_Task statement:_ Below is a listing from which only part is wanted; return exactly the lines from the one with "remark | result |" up to and including the one with "magnetons per atom |".
━━━━━ Record extracts
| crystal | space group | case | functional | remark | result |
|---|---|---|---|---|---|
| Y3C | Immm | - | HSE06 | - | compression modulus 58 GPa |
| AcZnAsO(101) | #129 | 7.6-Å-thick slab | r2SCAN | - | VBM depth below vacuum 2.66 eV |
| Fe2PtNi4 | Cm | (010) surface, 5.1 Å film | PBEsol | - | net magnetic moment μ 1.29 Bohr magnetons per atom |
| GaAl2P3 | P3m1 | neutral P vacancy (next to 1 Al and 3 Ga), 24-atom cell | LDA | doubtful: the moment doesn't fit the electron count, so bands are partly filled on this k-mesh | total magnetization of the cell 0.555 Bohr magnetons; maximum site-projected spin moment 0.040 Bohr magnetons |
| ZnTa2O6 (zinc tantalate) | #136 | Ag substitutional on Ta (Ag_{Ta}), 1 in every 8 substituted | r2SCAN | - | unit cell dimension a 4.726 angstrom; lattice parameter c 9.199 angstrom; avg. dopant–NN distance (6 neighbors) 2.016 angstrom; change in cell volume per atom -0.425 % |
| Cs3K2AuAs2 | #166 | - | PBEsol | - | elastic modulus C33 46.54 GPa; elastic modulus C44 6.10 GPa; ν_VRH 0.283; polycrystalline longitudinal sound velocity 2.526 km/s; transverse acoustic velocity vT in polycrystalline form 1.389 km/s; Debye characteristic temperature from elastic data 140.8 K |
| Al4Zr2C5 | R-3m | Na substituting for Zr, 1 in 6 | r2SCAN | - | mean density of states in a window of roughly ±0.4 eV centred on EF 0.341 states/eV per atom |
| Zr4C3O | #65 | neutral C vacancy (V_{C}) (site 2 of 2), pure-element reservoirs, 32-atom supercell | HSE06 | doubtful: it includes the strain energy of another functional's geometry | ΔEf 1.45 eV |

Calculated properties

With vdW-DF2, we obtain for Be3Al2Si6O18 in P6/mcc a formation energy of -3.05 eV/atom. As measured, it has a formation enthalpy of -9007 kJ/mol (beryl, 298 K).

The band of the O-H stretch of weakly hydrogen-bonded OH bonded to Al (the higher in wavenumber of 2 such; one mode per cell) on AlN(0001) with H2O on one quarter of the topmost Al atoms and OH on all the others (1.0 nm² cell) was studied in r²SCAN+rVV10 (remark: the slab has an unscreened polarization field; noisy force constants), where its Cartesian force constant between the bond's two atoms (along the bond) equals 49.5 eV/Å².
━━━━━━━━━━
━━━━━ Record extracts
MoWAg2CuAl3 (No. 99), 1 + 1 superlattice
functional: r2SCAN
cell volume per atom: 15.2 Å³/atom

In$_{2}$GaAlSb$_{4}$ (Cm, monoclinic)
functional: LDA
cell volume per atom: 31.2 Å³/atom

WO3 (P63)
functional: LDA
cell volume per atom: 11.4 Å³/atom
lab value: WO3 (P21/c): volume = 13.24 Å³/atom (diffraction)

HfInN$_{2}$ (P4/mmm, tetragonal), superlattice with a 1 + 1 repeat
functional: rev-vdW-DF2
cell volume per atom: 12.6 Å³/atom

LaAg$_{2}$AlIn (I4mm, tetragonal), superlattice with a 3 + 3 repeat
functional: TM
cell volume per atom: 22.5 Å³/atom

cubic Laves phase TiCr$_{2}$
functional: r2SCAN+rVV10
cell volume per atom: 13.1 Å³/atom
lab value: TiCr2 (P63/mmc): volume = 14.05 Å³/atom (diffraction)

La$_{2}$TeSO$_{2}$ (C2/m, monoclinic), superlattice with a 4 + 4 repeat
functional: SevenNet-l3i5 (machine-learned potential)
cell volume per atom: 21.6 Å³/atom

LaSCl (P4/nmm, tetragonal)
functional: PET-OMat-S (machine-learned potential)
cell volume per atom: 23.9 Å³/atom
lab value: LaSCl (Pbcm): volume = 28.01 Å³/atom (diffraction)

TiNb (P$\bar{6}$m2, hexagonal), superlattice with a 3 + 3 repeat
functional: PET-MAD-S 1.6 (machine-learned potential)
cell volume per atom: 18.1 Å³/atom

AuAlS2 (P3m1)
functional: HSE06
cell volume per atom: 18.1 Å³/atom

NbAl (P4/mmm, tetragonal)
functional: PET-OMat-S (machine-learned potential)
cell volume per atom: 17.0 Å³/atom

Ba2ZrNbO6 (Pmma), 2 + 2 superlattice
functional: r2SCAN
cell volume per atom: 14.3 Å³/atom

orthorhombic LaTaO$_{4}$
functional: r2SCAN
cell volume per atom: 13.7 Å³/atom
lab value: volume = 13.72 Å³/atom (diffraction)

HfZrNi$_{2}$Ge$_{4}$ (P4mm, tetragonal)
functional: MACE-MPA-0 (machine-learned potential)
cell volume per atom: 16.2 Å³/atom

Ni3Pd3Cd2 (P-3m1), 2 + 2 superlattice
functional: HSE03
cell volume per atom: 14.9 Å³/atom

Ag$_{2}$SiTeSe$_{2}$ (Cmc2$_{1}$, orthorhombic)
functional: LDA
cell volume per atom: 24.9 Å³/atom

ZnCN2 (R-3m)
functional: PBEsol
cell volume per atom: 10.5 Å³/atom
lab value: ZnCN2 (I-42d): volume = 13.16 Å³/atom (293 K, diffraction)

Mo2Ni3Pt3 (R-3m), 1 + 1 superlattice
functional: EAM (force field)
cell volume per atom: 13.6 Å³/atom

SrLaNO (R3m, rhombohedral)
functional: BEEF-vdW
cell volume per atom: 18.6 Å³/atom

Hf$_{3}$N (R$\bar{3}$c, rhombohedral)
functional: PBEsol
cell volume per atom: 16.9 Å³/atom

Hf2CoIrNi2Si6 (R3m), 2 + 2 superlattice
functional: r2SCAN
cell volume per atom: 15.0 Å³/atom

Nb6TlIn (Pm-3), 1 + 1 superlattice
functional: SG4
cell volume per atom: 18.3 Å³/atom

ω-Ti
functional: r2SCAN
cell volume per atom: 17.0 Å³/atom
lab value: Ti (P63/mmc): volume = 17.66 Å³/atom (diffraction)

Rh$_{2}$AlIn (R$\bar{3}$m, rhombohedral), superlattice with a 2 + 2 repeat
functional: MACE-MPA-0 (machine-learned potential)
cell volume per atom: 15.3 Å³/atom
━━━━━━━━━━
━━━━━ Record extracts
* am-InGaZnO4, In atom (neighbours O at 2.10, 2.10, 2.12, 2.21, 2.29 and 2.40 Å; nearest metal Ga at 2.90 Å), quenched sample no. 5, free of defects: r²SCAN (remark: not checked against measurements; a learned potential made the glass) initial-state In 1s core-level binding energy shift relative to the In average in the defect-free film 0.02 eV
━━━━━━━━━━
_Expected answer:_
| crystal | space group | case | functional | remark | result |
|---|---|---|---|---|---|
| Y3C | Immm | - | HSE06 | - | compression modulus 58 GPa |
| AcZnAsO(101) | #129 | 7.6-Å-thick slab | r2SCAN | - | VBM depth below vacuum 2.66 eV |
| Fe2PtNi4 | Cm | (010) surface, 5.1 Å film | PBEsol | - | net magnetic moment μ 1.29 Bohr magnetons per atom |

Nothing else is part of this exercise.